Assuming for the sake of discussion that Appellant's ineffective assistance claim was meritorious, the trial court was within its discretion in ruling as it did on the procedural question. Although Appellant argues that his original motion was incomplete due to misadvice of counsel, the rule does not provide that misadvice of counsel is necessarily “good cause” for failure to assert all grounds in the first motion for postconviction relief. On the contrary, by providing that the court may dismiss a successive claim if it finds that either the defendant or his counsel (if represented) did not have good cause for failing to present the claim in the earlier motion, the rule permits a trial court to bar a successive motion precisely when the claims in the successive motion were omitted from the original motion due to counsel's oversight. The language of the rule indicates that if counsel did not have good cause for failing to file the claim with the original motion, then the client may be required to suffer the consequence of counsel's failing. This effect of the rule is consistent with Florida case law providing that there is no state remedy for ineffective assistance of postconviction counsel, Kormondy v. State, 154 So.3d 341, 354 (Fla. 2015), and we are not at liberty to rewrite the rule. Regardless, the court's ruling finds additional support in representations made by Appellant at the time of the first motion that he understood he may not be allowed to file another postconviction motion and testimony by his counsel that Appellant wanted to press forward to have the case resolved quickly. Under these circumstances, we cannot disturb the court's discretionary ruling.

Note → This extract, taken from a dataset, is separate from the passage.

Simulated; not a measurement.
{"material": "I4₁/amd HfSiO₄(101) on phosphorene", "what": "A dielectric film's permittivity, and the inverse capacitance of its ideal interface, calculated in r²SCAN+rVV10", "check_against_measurements": "The interface capacitance from this method failed its check against measurements, so it is only an ideal, abrupt interface's and shouldn't be taken for a real device's. On six measured capacitors it did worse than guessing, being about 60 m²/F too low for two of amorphous Al₂O₃, for which sapphire stood in, and from 7 too low to 9 too high for the others. The permittivities were far better than guessing, but also missed the bars that were set beforehand: the static one through a few crystals with soft modes, and the electronic one narrowly.", "cell": {"method": "Both lattices are from r²SCAN+rVV10 in VASP, and the channel is strained to fit the film. This is the pair's smallest fit, whose faces needn't be those that would grow. The learned potential PET-MAD, with D3's dispersion, relaxed 32 placings and chose the endings and how the two lie, on a thicker channel that was then cut to one layer. r²SCAN+rVV10 in our DFT code then relaxed the stack to 0.01 eV/Å, within any symmetry that it nearly had, and with the channel's furthest plane of atoms held where that potential left it. The DFT runs have no spin. It wasn't searched for unstable modes, and nothing tests whether the two would react.", "film": {"bulk_lattice_lengths_A": [6.557, 6.557, 5.963], "atoms": 60, "thickness_between_outer_atoms_A": 20.5, "plane_at_the_interface_before_relaxing": "2 O and 1 Hf"}, "channel": {"bulk_lattice_lengths_A": [3.287, 10.659, 4.484], "atoms": 8, "thickness_between_outer_atoms_A": 2.2, "plane_at_the_interface_before_relaxing": "4 P", "strain_in_the_plane": "−0.3% and −1.2%"}, "shortest_distance_across": "2.87 Å, from the channel's P to the film's Hf"}, "warnings": ["The film meets the channel with a bare cut of its crystal, whose atoms lack neighbours. A real, passivated face may lie further off, and each Å of vacuum adds 11.3 m²/F."], "definitions": "The permittivity is along the film's normal. For a film of thickness t, 1/C per area is t/(ε ε₀) plus this one interface's inverse capacitance, and a capacitor's other interface adds its own. t counts from where the film would begin if all its atoms had the density of its middle, and each Å by which that plane is moved into the film adds 11.29/ε m²/F. A negative value only means that the film acts thinner than t. The added oxide thickness is the same quantity in Å of SiO₂. The channel's quantum capacitance is left out, and is a further term in series, which can be far larger. Here t counts from 1.74 Å above the channel's highest atom. Our DFT code's own output counts t from the input's dielectric_boundary, midway between the two sides, so it prints another value.", "with_relaxed_ions": {"method": "r²SCAN+rVV10, on 5×5 k-points with 0.026 eV of Fermi–Dirac smearing. A charged sheet over the film draws in 3×10¹² electrons per cm², and the values come from a straight line through the potential's change in the film. The ions relax in its field, at 0 K, with the film free along its normal and in shear but clamped in its plane. Constant forces cancel those that the first relaxation left.", "program": "Our DFT code (PAW, 500 eV)", "known_error": "The permittivity was a median of 4% from measurements at room temperature, on 39 crystals, but four of the five measured above 30 came out 18 to 110% too high. The inverse capacitance failed its check, and in trials on about 40 stacks a thicker film, a tighter relaxation or an electrode's finer k-mesh moved it by up to 0.8 m²/F, but for one that then fell into another structure.", "errors_from_the_lines_bend_and_any_leak_alone": {"permittivity": 0.01, "inverse_capacitance_m2_per_F": 0.009}, "static_permittivity": 11.5, "inverse_interface_capacitance_m2_per_F": 0.8, "added_oxide_thickness_A": 0.3}, "with_frozen_ions": {"method": "r²SCAN+rVV10, on 5×5 k-points with 0.026 eV of Fermi–Dirac smearing. A charged sheet over the film draws in 3×10¹² electrons per cm², and the values come from a straight line through the potential's change in the film. The ions are frozen.", "program": "Our DFT code (PAW, 500 eV)", "known_error": "The permittivity was 5% too high on average, against 36 measured crystals. This inverse capacitance wasn't compared with measurements. A k-mesh twice as fine moved it by up to 0.3 m²/F on ten electrodes. VASP repeated it within 0.5 on five of the six stacks that had a value in both codes.", "errors_from_the_lines_bend_and_any_leak_alone": {"permittivity": 0.002, "inverse_capacitance_m2_per_F": 0.01}, "electronic_permittivity": 3.77, "inverse_interface_capacitance_m2_per_F": 2.9, "added_oxide_thickness_A": 1.0}, "bulk_crystal": {"method": "The dielectric response of the film's bulk crystal in r²SCAN+rVV10, along the film's normal, at 0 K and in a fixed cell", "program": "our DFT code", "known_error": "Against measurements, the electronic value was 5% too high on average (41 crystals). The static one was a median of 5% off (43), but up to 60% too high where a mode is soft, and over three times too high in rutile.", "pressure_at_this_lattice_GPa": 0.7, "static_permittivity": 11.4, "electronic_permittivity": 3.77}, "structure": {"about": "As relaxed above. The first 60 atoms are the film's.", "cell_in_the_plane_A": [[5.512, 0.0], [1.612, 5.271]], "symbols": "Hf O O O O Si Si O O O O Hf Hf O O O O Si Si O O O O Hf Hf O O O O Si Si O O O O Hf Hf O O O O Si Si O O O O Hf Hf O O O O Si Si O O O O Hf P P P P P P P P", "positions_A": "4.49 3.32 31.16; 3.12 4.76 31.33; 5.47 1.59 31.33; 2.87 2.12 30.86; 6.05 4.47 30.50; 0.26 0.19 30.58; 2.95 2.18 29.28; 4.28 3.17 29.14; 0.40 0.29 28.91; 1.68 2.76 28.47; 3.13 0.80 28.47; 5.80 4.29 28.18; 1.38 1.02 27.11; 5.46 2.53 26.76; 4.02 4.48 26.76; 6.78 5.01 26.51; 2.84 2.10 26.02; 4.14 3.06 25.99; 6.90 5.11 24.88; 1.08 0.80 24.86; 4.27 3.16 24.37; 3.98 0.37 24.10; 1.52 3.70 24.10; 2.53 1.87 23.79; 5.29 3.91 22.68; 2.22 0.13 22.37; 0.78 2.09 22.37; 3.53 2.61 22.08; 6.74 4.99 21.60; 0.92 0.68 21.57; 3.68 2.72 20.47; 4.98 3.68 20.45; 1.06 0.78 19.96; 2.37 3.26 19.67; 3.82 1.31 19.67; 6.44 4.76 19.37; 2.07 1.53 18.26; 6.13 3.02 17.95; 4.69 4.97 17.95; 0.32 0.24 17.67; 3.52 2.60 17.18; 4.82 3.56 17.16; 0.45 0.33 16.06; 1.76 1.30 16.02; 4.95 3.66 15.54; 4.65 0.87 15.28; 2.20 4.19 15.28; 3.22 2.38 14.93; 5.94 4.39 13.87; 2.93 0.65 13.54; 1.48 2.61 13.54; 4.22 3.12 13.18; 0.32 0.24 12.88; 1.65 1.22 12.73; 4.34 3.21 11.53; 5.67 4.19 11.54; 1.73 1.28 11.14; 3.09 3.90 10.79; 4.63 1.82 10.79; 0.08 0.06 10.82; 3.99 2.95 6.00; 3.79 0.75 6.11; 4.54 3.36 8.12; 1.21 3.00 8.24; 0.44 0.32 6.14; 1.83 3.40 6.11; 1.08 0.80 8.24; 3.22 0.27 8.24"}, "run_times": ["structure search with the learned potential PET-MAD and D3 (76 atoms): 288 s on 16 vCPUs (Intel Xeon).", "r²SCAN+rVV10 relaxation of the stack in our DFT code (68 atoms): 111 s on 16 vCPUs (AMD EPYC).", "r²SCAN+rVV10 gating of the stack with frozen ions in our DFT code (68 atoms): 155 s on 16 vCPUs (AMD EPYC).", "r²SCAN+rVV10 gating of the stack with relaxed ions in our DFT code (68 atoms): 579 s on 16 vCPUs (AMD EPYC).", "r²SCAN+rVV10 dielectric response of the bulk crystal in our DFT code (12 atoms): 65 s on 16 vCPUs (AMD EPYC)."]}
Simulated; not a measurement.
{"material": "amorphous Ge₃₃Se₃₆Te₃₁", "family": "selector and phase-change alloys", "design": {"base": "Ge", "second": "Te", "second_percent": 31, "third": "Se", "third_percent": 36, "fourth": null, "fourth_percent": 0}, "nominal_atomic_percent": {"Ge": 33.0, "Se": 36.0, "Te": 31.0}, "method": "One cell of this glass, which learned potentials quenched from the melt and DFT then relaxed. One cell's values scatter about the glass's. The melts were cooled under a load, which was chosen to bring six trial glasses near their measured densities. So fast a quench leaves more disorder than a real glass has, and the composition may really crystallise or unmix. VASP then calculated the cells in r²SCAN+rVV10 at one k-point, without spin. A cell counts as relaxed if no force is over 0.15 eV/Å. A learned potential proposes how the ions follow a strain or a field, and directions in which it slides are pinned. That can leave one cell's modulus a fifth too high. The moduli are Voigt's averages, an upper bound. Neighbours are counted within 0.4 Å of the sum of their covalent radii but not across four-membered rings, and their means are over the atoms. The mean bond length averages each kind of bond's median. The formation energy is from the elements' crystals and molecules, whose runs had their own cutoff and k-meshes, with no correction. The electrons' responses are plain r²SCAN's. The spectrum is of independent electrons on a finer mesh, with the empty bands raised by HSE06's shift. Tauc's line is fitted where α is 100,000 to 400,000 per cm. The index is at 1550 nm, from that spectrum alone. The index leaves out the defects' absorption, below the Tauc gap or under 0.25 eV in r²SCAN. A nearly gapless cell's index can be a fifth from the others'.", "check_against_measurements": {"summary": "Against measurements on chalcogenide films and glasses, this method's mean error, and its root-mean-square error in a change, were: density 3% low and 4% (32 cases, and 1 with no value); Young's modulus 14% low and 20% (32 cases); index 7% high and 11% (18 cases); dielectric constant κ 4% high and 24% (8 cases, and 2 with no value); Tauc gap 22% low and 29% (27 cases). Over amorphous materials of all sorts, they were 1% high and 2% for 50 bond lengths, and 1% high and 13% for 53 coordination numbers. Between like materials the Tauc gap did no better than predicting no change. There were too few cases to judge dielectric constant κ. No formation energy or thermal conductivity was compared.", "properties": {"density": {"bar": "met", "least_change_taken_as_resolved": "10%"}, "Young's modulus": {"bar": "missed, with an error in a change of 20%, against a bar of 13% and 44% for predicting no change", "least_change_taken_as_resolved": "22%"}, "refractive index": {"bar": "missed, with an error in a change of 11%, against a bar of 3.5% and 22% for predicting no change", "least_change_taken_as_resolved": "13%"}, "mean bond length": {"bar": "missed, with an error in a change of 2.7% among films, against a bar of 2% and 22% for predicting no change", "least_change_taken_as_resolved": "4%"}, "mean coordination number": {"bar": "missed, with an error in a change of 13% (15% among films), against a bar of 10% and 69% for predicting no change", "least_change_taken_as_resolved": "17%"}}, "failed": {"Tauc gap, between like materials": "an error in a change of 29%, against a bar of 9% and 24% for predicting no change"}}, "atoms_in_the_cell": {"Ge": 33, "Se": 36, "Te": 31}, "density_g_per_cm3": 4.793, "youngs_modulus_gpa": 17.945, "mean_coordination": 2.64, "mean_bond_length_angstrom": 2.507, "formation_energy_ev_per_atom": -0.085, "bulk_modulus_gpa": 14.03, "shear_modulus_gpa": 6.973, "failures": [], "structure_from_the_learned_potential": {"cubic_cell_side_angstrom": 14.655, "positions_angstrom": {"Ge": [[6.14, 13.365, 6.449], [5.582, 9.788, 8.56], [9.503, 6.102, 14.436], [6.405, 7.371, 8.193], [11.484, 4.615, 9.484], [3.145, 6.543, 3.49], [0.694, 1.491, 2.832], [12.547, 7.0, 2.387], [3.716, 0.768, 8.634], [13.265, 4.094, 1.004], [13.597, 12.718, 2.801], [12.258, 13.557, 12.094], [6.84, 4.332, 12.547], [12.558, 11.455, 10.812], [2.378, 1.188, 5.724], [0.025, 7.037, 5.353], [2.622, 6.121, 10.788], [11.795, 0.467, 9.049], [11.014, 8.427, 9.019], [10.354, 3.971, 13.347], [4.16, 8.1, 0.499], [12.628, 10.868, 14.223], [7.488, 1.724, 1.555], [5.965, 5.302, 1.617], [8.526, 0.948, 4.432], [3.41, 9.442, 11.807], [3.159, 8.476, 6.505], [12.56, 14.143, 5.464], [0.393, 3.493, 11.206], [13.4, 5.868, 8.613], [5.077, 13.03, 11.563], [8.53, 9.8, 6.241], [0.759, 14.5, 10.691]], "Se": [[7.109, 7.987, 5.885], [3.616, 8.738, 4.186], [8.431, 14.438, 6.424], [12.823, 5.913, 6.308], [8.489, 2.579, 12.602], [4.178, 6.596, 7.48], [14.118, 0.984, 9.016], [13.987, 10.359, 12.348], [5.427, 10.507, 10.904], [0.83, 8.546, 6.965], [13.231, 7.956, 9.724], [14.035, 8.444, 3.566], [3.708, 10.611, 7.364], [4.849, 4.86, 3.663], [1.576, 5.344, 4.764], [2.353, 14.005, 7.259], [1.905, 8.521, 10.298], [4.402, 7.565, 12.856], [13.946, 0.064, 1.568], [6.417, 1.735, 3.728], [14.289, 14.592, 12.769], [6.258, 7.641, 1.5], [7.805, 6.449, 12.737], [12.124, 3.971, 11.639], [11.321, 12.865, 14.159], [11.124, 9.035, 14.118], [14.149, 10.863, 1.378], [10.668, 0.342, 11.141], [12.689, 4.79, 3.246], [11.641, 2.537, 0.181], [0.831, 3.213, 1.168], [3.851, 2.565, 7.056], [1.241, 5.281, 12.623], [2.403, 6.693, 1.246], [11.376, 12.762, 3.654], [10.284, 7.601, 2.95]], "Te": [[7.71, 12.917, 12.374], [9.464, 14.612, 2.161], [6.664, 13.047, 0.221], [5.91, 11.909, 4.111], [1.829, 12.211, 10.124], [9.813, 9.713, 1.565], [10.983, 2.618, 7.819], [5.544, 0.958, 14.626], [2.688, 1.591, 10.961], [1.066, 4.779, 8.809], [7.527, 11.512, 8.016], [11.073, 9.38, 6.57], [0.108, 12.529, 5.078], [4.797, 4.161, 14.224], [8.358, 4.337, 1.707], [3.148, 0.732, 3.277], [10.235, 10.316, 10.644], [7.974, 3.171, 9.157], [9.504, 6.285, 9.29], [2.403, 11.212, 13.433], [9.488, 4.932, 5.621], [13.168, 6.462, 14.558], [5.566, 4.168, 10.279], [5.972, 14.507, 9.482], [10.421, 2.655, 4.175], [8.518, 11.235, 4.069], [7.168, 3.947, 6.601], [11.275, 12.87, 7.655], [14.643, 2.151, 5.273], [3.987, 10.626, 0.957], [13.817, 11.842, 8.574]]}}, "structure_relaxed_by_dft": {"cubic_cell_side_angstrom": 14.715, "positions_angstrom": {"Ge": [[6.69, 13.294, 6.791], [5.674, 9.775, 8.719], [9.455, 6.055, 14.496], [6.464, 7.337, 8.292], [11.606, 4.61, 9.535], [3.204, 6.623, 3.556], [0.538, 1.488, 2.71], [12.548, 6.983, 2.515], [3.559, 0.842, 8.41], [13.243, 4.122, 1.022], [13.527, 12.747, 2.808], [12.387, 13.585, 12.141], [6.849, 4.25, 12.61], [12.659, 11.473, 10.907], [2.27, 1.201, 5.54], [0.083, 7.09, 5.43], [2.748, 6.229, 10.949], [11.952, 0.472, 9.031], [11.12, 8.447, 8.989], [10.371, 3.984, 13.37], [4.156, 8.243, 0.614], [12.647, 10.921, 14.317], [7.291, 1.628, 1.545], [5.947, 5.347, 1.6], [8.488, 0.972, 4.335], [3.465, 9.561, 11.936], [3.247, 8.557, 6.577], [12.541, 14.17, 5.439], [0.472, 3.607, 11.357], [13.535, 5.875, 8.695], [5.292, 13.046, 11.676], [8.647, 9.838, 6.226], [0.832, 14.611, 10.694]], "Se": [[7.186, 8.037, 5.991], [3.675, 8.836, 4.251], [8.666, 14.625, 6.432], [12.967, 5.904, 6.376], [8.534, 2.525, 12.686], [4.241, 6.645, 7.537], [14.262, 1.061, 9.031], [13.988, 10.285, 12.461], [5.562, 10.525, 11.071], [0.906, 8.642, 7.007], [13.339, 7.998, 9.721], [14.049, 8.457, 3.646], [3.804, 10.661, 7.548], [4.908, 4.941, 3.697], [1.647, 5.413, 4.836], [2.28, 14.048, 7.055], [2.007, 8.621, 10.397], [4.428, 7.711, 13.036], [13.724, 0.072, 1.569], [6.318, 1.733, 3.77], [14.435, 14.634, 12.791], [6.295, 7.701, 1.513], [7.77, 6.398, 12.787], [12.167, 3.885, 11.707], [11.405, 12.957, 14.209], [11.018, 9.167, 14.237], [14.147, 10.898, 1.417], [10.833, 0.344, 11.134], [12.759, 4.754, 3.315], [11.639, 2.567, 0.173], [0.738, 3.211, 1.061], [3.742, 2.616, 6.834], [1.245, 5.405, 12.739], [2.456, 6.74, 1.312], [11.337, 12.661, 3.736], [10.251, 7.455, 3.031]], "Te": [[7.972, 13.251, 12.091], [9.185, 14.545, 2.065], [6.509, 12.961, 14.408], [5.719, 12.172, 4.626], [1.933, 12.317, 10.194], [9.804, 9.618, 1.698], [11.065, 2.636, 7.834], [5.457, 0.863, 14.536], [2.794, 1.657, 10.849], [1.176, 4.86, 8.961], [7.829, 11.372, 8.279], [11.199, 9.49, 6.515], [0.122, 12.657, 5.002], [4.767, 4.17, 14.284], [8.302, 4.232, 1.666], [3.001, 0.712, 3.089], [10.341, 10.286, 10.689], [8.127, 3.089, 9.244], [9.631, 6.284, 9.299], [2.542, 11.52, 13.373], [9.419, 4.923, 5.558], [13.136, 6.509, 14.711], [5.646, 3.986, 10.307], [5.814, 14.428, 9.019], [10.417, 2.651, 4.194], [8.315, 11.482, 4.173], [7.21, 3.843, 6.703], [11.414, 12.897, 7.706], [14.636, 2.235, 5.147], [3.69, 10.718, 1.145], [13.968, 11.95, 8.722]]}}, "run_times": ["melt and quench on a learned NEP in LAMMPS, and an anneal on PET-MAD-S 1.6, 6 runs (100 atoms): 972 to 1,108 s each on 4 vCPUs (AMD EPYC, Intel Xeon).", "r²SCAN+rVV10 relaxation in VASP, 6 runs (100 atoms): 653 to 1,612 s each on 16 vCPUs (AMD EPYC, Intel Xeon).", "r²SCAN response to a field in VASP, with no result: 7,914 s on 16 vCPUs (AMD EPYC).", "r²SCAN+rVV10 elastic constants in VASP, 6 runs (100 atoms): 889 to 1,703 s each on 16 vCPUs (AMD EPYC).", "HSE06 levels in VASP, 4 runs (100 atoms): 177 to 363 s each on 16 vCPUs (AMD EPYC, Intel Xeon).", "r²SCAN optical spectrum in VASP, 4 runs (100 atoms): 346 to 1,054 s each on 16 vCPUs (AMD EPYC, Intel Xeon).", "r²SCAN response to a field in VASP, 3 runs (100 atoms): 2,508 to 4,986 s each on 16 vCPUs (AMD EPYC).", "r²SCAN+rVV10 force constants in VASP, 3 runs (100 atoms): 686 to 1,226 s each on 16 vCPUs (AMD EPYC, Intel Xeon)."]}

In an alternate ruling, the court found that counsel was not ineffective. If the court had not found the claim procedurally barred, we would affirm on this basis as well. Appellant argued that his counsel was ineffective for failing to present evidence that it was impossible for him to have committed the crime because cell phone records placed his phone at his home in Midway, Florida, at a time when he would not have been in Midway if he had committed the crime. At the postconviction hearing, Appellant presented evidence that it would take at least thirteen minutes to drive from his home to the victim's home and that his cell phone was at his home less than thirteen minutes from the time of the crime. This argument ignores the fact that Appellant did not show that he was actually with his phone at the time and does not sufficiently account for the fact that the exact time of the crime has not been established. Given this failing in the postconviction evidence, Appellant could not establish a reasonable probability that the verdict would have been different had counsel presented the timing evidence. Accordingly, the motion was due to be denied on the merits. See Strickland v. Washington, 466 U.S. 668, 694, 104 S.Ct. 2052, 80 L.Ed.2d 674 (1984).

For the foregoing reasons, we AFFIRM.